§ WHAT YOU SHOULD DO
Collect the lines of the entries where "structures" shows up.

§ DATASET RECORDS
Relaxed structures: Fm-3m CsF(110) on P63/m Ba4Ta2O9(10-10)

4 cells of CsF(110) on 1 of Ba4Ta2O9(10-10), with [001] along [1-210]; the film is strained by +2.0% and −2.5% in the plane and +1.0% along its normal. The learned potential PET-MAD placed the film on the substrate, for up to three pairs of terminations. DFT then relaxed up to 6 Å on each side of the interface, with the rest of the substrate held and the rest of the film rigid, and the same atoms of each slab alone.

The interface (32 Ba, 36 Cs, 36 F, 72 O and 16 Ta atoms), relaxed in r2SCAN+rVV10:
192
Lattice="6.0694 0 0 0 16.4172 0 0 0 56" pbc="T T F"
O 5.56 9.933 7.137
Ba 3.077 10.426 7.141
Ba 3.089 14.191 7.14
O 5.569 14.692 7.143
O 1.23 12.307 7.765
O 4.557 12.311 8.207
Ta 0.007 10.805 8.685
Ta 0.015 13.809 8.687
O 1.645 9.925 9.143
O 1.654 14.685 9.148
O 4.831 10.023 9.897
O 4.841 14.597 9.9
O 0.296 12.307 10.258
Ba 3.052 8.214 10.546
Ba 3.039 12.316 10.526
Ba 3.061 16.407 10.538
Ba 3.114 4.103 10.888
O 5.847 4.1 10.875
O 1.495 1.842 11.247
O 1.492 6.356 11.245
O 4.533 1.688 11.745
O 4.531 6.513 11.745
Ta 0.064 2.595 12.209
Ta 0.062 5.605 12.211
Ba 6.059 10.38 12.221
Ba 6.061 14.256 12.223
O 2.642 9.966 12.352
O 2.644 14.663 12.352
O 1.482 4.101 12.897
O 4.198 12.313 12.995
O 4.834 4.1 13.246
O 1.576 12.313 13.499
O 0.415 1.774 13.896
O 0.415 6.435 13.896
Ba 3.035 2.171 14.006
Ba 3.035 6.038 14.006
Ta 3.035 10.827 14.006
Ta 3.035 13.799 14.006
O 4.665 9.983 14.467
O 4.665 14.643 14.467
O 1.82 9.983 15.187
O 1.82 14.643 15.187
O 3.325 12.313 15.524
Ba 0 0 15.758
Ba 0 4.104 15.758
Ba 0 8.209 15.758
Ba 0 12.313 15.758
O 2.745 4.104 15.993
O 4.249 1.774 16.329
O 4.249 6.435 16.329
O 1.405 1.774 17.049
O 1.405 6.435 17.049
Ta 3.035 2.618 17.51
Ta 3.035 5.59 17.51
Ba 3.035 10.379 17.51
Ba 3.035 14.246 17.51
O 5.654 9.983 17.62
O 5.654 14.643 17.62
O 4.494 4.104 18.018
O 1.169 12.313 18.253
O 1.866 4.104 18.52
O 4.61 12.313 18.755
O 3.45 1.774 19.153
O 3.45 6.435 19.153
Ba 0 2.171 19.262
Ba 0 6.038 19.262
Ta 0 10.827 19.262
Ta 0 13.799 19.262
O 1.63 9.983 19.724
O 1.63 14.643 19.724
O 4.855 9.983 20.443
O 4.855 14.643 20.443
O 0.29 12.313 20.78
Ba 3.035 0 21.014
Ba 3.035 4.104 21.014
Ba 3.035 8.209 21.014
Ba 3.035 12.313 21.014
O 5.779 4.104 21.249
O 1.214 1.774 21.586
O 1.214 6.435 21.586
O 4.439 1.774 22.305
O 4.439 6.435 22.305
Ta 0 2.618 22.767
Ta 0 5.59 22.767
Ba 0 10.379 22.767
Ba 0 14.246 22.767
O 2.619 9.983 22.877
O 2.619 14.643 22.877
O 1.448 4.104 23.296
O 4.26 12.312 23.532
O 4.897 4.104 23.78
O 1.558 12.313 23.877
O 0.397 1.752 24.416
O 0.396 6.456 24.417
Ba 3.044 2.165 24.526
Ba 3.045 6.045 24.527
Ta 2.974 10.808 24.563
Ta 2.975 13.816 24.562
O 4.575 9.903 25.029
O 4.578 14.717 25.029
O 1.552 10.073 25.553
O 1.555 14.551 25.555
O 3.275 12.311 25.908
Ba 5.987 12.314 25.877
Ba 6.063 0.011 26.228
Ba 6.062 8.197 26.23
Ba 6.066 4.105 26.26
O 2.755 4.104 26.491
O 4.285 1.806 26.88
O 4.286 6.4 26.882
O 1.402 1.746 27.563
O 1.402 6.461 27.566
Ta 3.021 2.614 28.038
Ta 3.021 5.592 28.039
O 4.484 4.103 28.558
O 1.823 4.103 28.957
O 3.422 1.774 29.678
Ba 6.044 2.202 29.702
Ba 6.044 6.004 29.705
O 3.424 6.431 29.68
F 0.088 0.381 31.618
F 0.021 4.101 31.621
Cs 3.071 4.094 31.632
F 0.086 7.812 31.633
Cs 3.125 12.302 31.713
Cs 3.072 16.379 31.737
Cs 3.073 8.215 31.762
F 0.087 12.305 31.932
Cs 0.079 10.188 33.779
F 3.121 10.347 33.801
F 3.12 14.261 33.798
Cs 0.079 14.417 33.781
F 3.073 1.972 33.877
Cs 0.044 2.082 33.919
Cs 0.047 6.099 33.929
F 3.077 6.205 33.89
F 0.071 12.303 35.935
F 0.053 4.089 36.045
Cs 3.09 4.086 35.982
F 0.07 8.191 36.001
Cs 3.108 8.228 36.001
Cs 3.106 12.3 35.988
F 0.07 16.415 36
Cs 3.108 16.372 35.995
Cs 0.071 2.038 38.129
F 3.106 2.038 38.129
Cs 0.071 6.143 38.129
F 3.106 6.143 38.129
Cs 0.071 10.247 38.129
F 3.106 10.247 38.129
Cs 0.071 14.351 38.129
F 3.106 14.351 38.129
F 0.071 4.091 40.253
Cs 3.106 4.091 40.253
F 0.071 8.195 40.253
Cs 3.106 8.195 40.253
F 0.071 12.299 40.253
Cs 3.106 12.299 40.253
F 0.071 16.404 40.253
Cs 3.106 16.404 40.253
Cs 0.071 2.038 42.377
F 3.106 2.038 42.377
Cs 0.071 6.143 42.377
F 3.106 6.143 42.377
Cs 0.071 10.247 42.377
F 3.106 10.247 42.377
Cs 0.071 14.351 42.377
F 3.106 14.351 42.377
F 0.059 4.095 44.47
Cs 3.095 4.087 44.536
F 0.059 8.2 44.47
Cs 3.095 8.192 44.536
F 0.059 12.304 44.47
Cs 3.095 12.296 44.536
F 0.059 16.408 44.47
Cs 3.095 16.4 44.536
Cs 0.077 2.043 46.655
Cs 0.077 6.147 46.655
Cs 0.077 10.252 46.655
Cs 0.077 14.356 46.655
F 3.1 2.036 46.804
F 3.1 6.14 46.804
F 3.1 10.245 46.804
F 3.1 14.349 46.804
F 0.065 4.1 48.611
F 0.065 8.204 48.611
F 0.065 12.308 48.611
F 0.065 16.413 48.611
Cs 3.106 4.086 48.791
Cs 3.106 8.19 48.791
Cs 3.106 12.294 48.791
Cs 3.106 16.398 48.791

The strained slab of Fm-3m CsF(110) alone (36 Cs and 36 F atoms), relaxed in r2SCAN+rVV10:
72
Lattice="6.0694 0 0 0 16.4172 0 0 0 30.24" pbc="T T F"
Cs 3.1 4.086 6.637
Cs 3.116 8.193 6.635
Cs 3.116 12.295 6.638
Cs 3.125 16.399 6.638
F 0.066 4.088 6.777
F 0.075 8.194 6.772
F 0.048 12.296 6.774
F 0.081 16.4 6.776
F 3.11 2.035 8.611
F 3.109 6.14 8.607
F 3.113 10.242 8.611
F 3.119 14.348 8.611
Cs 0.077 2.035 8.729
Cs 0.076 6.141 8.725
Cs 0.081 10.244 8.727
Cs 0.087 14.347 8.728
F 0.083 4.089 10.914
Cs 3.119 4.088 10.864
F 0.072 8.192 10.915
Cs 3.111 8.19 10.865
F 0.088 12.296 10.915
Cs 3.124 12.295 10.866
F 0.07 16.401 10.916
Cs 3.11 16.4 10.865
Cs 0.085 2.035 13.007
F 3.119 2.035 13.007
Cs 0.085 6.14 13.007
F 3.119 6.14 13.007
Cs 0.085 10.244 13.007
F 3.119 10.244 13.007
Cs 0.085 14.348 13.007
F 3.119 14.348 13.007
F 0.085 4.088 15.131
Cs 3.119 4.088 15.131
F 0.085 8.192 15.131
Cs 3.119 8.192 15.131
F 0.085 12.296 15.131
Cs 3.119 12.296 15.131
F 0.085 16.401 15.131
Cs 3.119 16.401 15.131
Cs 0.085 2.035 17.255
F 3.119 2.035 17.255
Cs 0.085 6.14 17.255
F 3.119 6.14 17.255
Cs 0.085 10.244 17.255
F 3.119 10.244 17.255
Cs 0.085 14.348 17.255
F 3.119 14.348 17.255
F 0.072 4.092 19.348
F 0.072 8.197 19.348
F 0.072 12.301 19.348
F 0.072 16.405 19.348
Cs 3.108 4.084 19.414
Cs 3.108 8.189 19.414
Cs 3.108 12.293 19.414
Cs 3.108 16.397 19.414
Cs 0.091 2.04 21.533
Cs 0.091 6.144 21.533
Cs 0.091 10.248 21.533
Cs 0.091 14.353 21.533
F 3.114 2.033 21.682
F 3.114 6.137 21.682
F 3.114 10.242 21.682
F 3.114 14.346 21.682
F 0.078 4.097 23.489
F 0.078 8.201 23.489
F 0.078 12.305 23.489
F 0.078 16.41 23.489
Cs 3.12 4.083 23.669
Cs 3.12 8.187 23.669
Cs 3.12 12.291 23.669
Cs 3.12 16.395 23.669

...

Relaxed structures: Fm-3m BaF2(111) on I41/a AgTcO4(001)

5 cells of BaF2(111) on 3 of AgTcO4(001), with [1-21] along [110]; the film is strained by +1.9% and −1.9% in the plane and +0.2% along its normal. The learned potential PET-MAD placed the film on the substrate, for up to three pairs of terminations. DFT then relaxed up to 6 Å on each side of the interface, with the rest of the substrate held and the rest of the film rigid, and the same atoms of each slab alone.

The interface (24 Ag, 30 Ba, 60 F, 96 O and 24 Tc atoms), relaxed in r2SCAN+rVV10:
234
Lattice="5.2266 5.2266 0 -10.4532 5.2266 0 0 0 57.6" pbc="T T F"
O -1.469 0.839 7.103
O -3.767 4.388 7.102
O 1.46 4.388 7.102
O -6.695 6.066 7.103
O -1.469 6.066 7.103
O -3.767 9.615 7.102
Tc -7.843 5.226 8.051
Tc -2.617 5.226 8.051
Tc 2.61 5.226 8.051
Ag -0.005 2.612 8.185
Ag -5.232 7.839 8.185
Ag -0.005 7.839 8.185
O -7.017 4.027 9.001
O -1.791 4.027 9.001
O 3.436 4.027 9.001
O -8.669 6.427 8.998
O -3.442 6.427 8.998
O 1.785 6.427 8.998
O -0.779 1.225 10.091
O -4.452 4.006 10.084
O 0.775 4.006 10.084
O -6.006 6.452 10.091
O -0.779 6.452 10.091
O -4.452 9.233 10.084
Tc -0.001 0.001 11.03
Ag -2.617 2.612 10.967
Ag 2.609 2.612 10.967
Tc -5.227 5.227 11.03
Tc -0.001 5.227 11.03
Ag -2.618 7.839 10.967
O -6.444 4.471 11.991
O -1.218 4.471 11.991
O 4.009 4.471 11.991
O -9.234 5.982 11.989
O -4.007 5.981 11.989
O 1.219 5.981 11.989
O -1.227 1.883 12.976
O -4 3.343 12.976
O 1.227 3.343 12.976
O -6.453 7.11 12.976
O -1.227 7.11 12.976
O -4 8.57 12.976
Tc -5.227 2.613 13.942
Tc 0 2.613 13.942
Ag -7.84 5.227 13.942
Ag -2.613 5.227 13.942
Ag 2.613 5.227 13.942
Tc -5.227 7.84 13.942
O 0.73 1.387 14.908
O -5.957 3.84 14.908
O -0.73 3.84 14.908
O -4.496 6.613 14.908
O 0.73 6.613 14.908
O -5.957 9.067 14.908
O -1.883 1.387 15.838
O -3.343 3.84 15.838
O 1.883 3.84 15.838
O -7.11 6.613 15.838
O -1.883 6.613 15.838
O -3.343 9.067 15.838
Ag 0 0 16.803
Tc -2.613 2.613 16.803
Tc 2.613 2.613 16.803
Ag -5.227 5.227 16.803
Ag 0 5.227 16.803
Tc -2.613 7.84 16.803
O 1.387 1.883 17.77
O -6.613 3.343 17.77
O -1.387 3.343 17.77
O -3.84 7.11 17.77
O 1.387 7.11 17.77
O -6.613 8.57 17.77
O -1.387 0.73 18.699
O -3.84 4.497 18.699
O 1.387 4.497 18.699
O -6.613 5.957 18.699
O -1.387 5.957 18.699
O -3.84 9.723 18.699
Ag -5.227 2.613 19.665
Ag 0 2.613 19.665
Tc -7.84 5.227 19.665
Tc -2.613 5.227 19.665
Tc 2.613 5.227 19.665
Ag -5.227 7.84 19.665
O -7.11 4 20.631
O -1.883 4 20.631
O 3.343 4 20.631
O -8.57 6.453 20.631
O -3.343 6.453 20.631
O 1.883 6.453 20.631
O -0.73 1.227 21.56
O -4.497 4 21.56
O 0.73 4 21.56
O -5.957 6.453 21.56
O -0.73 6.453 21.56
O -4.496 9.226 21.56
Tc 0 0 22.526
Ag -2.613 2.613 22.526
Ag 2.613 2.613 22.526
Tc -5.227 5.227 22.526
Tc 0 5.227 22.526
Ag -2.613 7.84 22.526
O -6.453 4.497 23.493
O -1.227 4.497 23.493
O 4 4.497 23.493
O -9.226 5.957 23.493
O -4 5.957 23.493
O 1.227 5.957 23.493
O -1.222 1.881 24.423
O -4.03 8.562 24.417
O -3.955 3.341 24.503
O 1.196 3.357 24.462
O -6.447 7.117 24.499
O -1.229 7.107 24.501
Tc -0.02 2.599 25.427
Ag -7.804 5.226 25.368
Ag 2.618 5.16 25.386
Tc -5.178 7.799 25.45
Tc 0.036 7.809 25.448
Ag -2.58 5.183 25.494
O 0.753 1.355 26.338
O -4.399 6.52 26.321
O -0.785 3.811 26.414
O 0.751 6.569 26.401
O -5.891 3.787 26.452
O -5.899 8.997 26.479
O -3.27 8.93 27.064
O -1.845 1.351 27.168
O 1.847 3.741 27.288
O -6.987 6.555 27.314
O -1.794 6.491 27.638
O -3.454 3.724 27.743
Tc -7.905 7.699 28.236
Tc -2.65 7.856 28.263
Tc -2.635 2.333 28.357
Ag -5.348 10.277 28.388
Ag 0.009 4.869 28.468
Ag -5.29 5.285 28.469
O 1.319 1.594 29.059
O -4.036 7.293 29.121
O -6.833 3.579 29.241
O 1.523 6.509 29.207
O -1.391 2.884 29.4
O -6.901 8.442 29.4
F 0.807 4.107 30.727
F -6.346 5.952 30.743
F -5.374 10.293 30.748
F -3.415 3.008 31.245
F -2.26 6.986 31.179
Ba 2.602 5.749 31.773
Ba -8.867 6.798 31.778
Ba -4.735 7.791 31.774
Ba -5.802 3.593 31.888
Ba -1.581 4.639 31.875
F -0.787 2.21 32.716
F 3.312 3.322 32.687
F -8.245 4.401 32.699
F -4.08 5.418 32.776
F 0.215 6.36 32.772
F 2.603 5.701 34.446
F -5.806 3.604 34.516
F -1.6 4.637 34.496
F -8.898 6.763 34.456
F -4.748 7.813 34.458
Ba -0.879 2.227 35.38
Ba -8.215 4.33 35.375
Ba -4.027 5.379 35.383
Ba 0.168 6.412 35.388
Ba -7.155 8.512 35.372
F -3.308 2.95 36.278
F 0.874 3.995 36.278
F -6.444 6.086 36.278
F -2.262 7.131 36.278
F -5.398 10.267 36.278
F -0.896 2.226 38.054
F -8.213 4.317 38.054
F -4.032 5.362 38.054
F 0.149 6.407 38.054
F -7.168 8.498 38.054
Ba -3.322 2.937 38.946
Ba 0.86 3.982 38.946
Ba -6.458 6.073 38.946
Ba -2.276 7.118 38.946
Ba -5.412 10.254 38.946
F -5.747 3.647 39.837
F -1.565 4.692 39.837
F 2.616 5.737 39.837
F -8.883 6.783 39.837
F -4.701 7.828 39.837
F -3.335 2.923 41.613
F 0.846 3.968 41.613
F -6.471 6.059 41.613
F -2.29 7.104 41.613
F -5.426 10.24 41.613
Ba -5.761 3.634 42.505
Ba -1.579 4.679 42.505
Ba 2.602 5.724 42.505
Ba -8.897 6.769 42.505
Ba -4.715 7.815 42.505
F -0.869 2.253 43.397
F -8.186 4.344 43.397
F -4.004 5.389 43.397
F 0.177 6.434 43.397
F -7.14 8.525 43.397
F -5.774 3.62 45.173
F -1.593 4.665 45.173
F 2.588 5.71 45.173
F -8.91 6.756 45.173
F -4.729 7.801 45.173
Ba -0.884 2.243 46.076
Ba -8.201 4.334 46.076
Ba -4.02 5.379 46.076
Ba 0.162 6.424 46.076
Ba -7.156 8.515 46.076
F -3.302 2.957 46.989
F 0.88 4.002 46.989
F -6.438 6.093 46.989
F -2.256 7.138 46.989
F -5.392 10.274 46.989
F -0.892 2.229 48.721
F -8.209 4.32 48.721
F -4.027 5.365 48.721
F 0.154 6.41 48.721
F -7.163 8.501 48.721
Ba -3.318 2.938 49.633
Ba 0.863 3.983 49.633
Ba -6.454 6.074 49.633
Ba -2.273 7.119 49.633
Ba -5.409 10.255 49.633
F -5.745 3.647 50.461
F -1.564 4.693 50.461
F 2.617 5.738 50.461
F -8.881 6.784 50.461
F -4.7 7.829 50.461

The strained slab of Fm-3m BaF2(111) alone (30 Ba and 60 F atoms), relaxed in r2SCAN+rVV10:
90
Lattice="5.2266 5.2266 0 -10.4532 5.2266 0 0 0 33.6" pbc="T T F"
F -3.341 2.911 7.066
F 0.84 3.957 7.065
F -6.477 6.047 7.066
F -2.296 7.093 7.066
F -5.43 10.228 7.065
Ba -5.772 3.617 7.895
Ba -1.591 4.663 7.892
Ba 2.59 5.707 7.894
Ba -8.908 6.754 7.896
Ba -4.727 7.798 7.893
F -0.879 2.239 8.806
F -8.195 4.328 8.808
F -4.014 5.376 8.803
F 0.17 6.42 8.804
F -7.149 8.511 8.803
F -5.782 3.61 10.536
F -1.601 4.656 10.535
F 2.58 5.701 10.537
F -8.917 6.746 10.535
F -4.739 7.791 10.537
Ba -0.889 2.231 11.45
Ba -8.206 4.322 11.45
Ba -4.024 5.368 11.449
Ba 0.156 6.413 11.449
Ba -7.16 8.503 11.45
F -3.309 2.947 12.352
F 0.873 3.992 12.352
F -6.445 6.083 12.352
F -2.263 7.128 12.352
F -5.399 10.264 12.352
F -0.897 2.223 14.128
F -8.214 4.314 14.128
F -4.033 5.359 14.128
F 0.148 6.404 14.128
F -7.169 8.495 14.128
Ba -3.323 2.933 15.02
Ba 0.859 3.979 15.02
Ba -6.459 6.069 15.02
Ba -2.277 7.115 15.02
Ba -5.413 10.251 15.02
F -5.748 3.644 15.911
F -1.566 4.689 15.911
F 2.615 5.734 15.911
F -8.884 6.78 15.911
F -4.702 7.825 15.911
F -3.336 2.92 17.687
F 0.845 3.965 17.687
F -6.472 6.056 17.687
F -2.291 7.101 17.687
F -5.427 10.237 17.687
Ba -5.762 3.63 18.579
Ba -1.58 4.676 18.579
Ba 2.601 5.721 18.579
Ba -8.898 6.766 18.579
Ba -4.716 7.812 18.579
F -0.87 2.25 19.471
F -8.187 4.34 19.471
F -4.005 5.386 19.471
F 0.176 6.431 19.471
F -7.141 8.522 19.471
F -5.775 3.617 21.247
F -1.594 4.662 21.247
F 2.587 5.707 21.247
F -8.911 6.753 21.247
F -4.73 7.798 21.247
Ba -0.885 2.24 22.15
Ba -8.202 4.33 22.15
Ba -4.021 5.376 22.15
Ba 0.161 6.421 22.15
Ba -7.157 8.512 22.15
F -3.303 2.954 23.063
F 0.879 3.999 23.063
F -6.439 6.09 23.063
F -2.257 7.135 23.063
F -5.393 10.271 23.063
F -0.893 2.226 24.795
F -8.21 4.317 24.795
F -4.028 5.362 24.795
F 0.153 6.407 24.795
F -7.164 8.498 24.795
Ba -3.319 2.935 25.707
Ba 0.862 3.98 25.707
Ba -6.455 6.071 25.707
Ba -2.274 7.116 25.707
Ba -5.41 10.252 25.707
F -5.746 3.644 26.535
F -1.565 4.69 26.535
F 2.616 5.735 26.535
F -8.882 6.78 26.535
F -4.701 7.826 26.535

---

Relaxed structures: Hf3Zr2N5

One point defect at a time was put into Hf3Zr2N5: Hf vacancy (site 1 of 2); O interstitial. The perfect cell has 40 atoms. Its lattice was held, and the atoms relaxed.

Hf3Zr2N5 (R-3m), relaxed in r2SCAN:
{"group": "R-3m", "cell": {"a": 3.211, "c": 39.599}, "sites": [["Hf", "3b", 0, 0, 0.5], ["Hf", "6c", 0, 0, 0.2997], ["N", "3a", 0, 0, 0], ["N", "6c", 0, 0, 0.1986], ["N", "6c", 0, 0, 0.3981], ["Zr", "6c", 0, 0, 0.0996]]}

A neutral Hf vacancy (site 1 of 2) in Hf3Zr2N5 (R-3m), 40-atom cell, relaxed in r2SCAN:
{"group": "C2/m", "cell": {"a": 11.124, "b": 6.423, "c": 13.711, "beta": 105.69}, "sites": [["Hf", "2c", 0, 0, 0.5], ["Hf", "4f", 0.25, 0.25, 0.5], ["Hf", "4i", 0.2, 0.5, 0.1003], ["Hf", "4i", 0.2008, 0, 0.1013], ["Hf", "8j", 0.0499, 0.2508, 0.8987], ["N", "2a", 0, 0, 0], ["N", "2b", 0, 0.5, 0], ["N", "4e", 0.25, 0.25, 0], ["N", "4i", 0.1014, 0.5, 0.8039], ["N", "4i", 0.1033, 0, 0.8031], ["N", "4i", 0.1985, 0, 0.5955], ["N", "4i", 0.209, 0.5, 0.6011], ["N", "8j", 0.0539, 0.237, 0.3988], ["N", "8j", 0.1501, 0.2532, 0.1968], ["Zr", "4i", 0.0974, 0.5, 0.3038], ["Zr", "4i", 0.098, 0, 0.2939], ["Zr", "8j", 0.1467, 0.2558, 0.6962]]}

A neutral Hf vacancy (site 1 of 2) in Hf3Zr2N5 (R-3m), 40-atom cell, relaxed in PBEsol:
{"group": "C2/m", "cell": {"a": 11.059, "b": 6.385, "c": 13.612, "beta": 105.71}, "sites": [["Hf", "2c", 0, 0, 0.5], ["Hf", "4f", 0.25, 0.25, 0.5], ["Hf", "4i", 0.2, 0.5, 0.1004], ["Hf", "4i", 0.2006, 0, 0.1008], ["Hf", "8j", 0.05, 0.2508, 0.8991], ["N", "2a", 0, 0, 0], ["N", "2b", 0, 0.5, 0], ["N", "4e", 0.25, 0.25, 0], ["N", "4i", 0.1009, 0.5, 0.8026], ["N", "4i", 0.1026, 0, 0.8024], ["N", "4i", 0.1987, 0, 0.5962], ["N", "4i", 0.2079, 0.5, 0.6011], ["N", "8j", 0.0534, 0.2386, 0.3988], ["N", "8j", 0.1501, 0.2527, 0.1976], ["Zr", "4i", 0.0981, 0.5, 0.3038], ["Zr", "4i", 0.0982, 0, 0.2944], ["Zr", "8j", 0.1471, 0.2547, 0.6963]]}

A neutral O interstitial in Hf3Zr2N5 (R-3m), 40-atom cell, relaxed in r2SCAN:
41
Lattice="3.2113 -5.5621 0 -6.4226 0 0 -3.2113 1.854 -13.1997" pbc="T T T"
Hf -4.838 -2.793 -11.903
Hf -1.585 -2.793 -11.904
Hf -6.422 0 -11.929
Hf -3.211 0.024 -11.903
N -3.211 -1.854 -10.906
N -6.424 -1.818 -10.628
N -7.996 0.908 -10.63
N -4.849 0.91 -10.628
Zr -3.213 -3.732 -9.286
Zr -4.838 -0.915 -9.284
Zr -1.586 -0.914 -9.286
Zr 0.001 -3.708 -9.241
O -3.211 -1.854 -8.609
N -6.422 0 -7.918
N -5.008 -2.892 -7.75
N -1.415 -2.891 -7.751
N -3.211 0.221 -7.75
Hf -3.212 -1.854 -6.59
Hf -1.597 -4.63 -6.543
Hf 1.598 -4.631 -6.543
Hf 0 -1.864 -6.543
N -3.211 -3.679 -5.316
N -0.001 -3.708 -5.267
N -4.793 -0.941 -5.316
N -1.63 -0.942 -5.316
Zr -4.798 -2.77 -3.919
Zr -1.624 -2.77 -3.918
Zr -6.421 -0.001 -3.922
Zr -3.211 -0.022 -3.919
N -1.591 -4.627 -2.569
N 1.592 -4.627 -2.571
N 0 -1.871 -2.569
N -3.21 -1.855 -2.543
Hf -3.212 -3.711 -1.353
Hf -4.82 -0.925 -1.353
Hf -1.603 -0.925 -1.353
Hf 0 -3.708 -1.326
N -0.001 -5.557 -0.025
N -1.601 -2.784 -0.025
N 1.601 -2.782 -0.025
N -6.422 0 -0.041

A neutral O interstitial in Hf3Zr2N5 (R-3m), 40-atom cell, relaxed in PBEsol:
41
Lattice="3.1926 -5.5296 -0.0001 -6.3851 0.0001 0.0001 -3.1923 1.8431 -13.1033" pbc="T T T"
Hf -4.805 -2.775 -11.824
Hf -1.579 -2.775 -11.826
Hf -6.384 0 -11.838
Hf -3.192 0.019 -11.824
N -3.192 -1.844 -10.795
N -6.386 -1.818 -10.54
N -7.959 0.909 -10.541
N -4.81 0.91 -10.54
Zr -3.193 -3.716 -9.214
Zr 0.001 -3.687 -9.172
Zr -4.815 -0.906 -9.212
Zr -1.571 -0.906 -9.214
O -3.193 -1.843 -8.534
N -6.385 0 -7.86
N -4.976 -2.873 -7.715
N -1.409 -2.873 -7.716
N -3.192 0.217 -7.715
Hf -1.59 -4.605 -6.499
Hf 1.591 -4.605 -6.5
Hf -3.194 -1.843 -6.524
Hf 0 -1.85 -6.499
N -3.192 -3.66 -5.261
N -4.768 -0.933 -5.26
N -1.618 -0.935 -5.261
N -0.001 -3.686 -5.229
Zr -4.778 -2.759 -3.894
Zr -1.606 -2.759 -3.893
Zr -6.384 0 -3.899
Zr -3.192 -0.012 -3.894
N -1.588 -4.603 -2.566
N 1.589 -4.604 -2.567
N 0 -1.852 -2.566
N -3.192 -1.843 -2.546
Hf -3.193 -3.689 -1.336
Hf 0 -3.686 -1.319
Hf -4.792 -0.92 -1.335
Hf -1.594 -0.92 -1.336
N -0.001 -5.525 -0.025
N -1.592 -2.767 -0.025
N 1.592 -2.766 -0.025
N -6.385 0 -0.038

§ EXERCISE RESPONSE
Relaxed structures: Fm-3m CsF(110) on P63/m Ba4Ta2O9(10-10)
Relaxed structures: Fm-3m BaF2(111) on I41/a AgTcO4(001)
Relaxed structures: Hf3Zr2N5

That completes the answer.